═════ Source document ═════
LindexURI

Hadoop URI utility


License
MIT
Install
pip install LindexURI==0.1.2

Documentation

LindexURI

BigData URI utility

The idea is that every information stored is addressable using a URI, in this case we like to work with HDFS and HIVE. There

LindexURI.isValid( uri ) : returns true if the URI is valid, it's a static method and can be used in a quick way.

luri = LindexURI(uri)

luri.isPartitioned()

returns true if the HIVE uri is defining a partitioned table

if uri == "hive://databasename/tablename?dt=201212" luri.isPartitioned returns True.

luri.getPartitions()

returns a dictionary that describes the HIVE partition

if uri == "hive://databasename/tablename?dt=201212" luri.getPartitions() returns

OrderedDict( 'dt': '201212' )

luri.getDatabase()

gets the database name from the HIVE uri ( this can be modified to work also with HDFS paths )

if uri == "hive://databasename/tablename?dt=201212" luri.getDatabase() returns 'databasename'

luri.getTable()
═════
## Try it
Using the LindexURI package page, answer the following.
(a) Under which license is the package listed?
(b) Which version number does the install command specify?
(c) What does luri.getDatabase() return if uri is "hive://databasename/tablename?dt=201212"?
═════ Supplied data ═════
Simulation summary

- clean Si(100)-p(2×2) with buckled dimers, In atom (bonded to 2 Si of the surface) of reacted InCl3 (split into In (on Si) and 3 × Cl (on Si)), coverage = 0.85/nm2: r²SCAN ΔSCF on r²SCAN+rVV10 geometries (remark: not checked against measurements; other products may be lower; less sure, as electrons probably drifted into a level that the hole pulls down) In 3d5/2 CLS relative to In coordinated to 3 Cl in an isolated InCl3 molecule -3.48 eV, final-state term of ΔBE(In 3d5/2) vs. gas-phase InCl3 (reference In bonded to 3 Cl) -2.81 eV
- SiMe3(NHSiMe3) adsorbed on bare Cu(111), molecular adsorption, coverage 0.67 nm⁻²: r²SCAN+rVV10 (remark: this method missed its lab check) ΔE_ads (negative means binding) -0.78 eV
- amorphous InGaZnO4 of low density (4.75 g/cm³), O atom (bonded to 2 In, 1 Ga and 1 Zn; 2.77 Å from the defect) at an O vacancy (charge +2; the missing O was bonded to 1 In, 1 Ga and 2 Zn; nearest metals Zn at 2.0 Å, Ga at 2.1 Å, Zn at 2.1 Å, In at 2.9 Å and Zn at 3.1 Å): r2SCAN (remark: not checked against measurements; a learned potential made the glass; without the cell's charged background, about 0.2 eV higher per unit of positive charge; with the core hole its sign may differ) initial-state O 1s core-level binding energy shift relative to the O average in the defect-free film 0.17 eV, initial-state O 1s core-level binding energy shift relative to the same atom in the defect-free structure 0.24 eV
═════
## Answer to this task
(a) MIT
(b) 0.1.2
(c) 'databasename'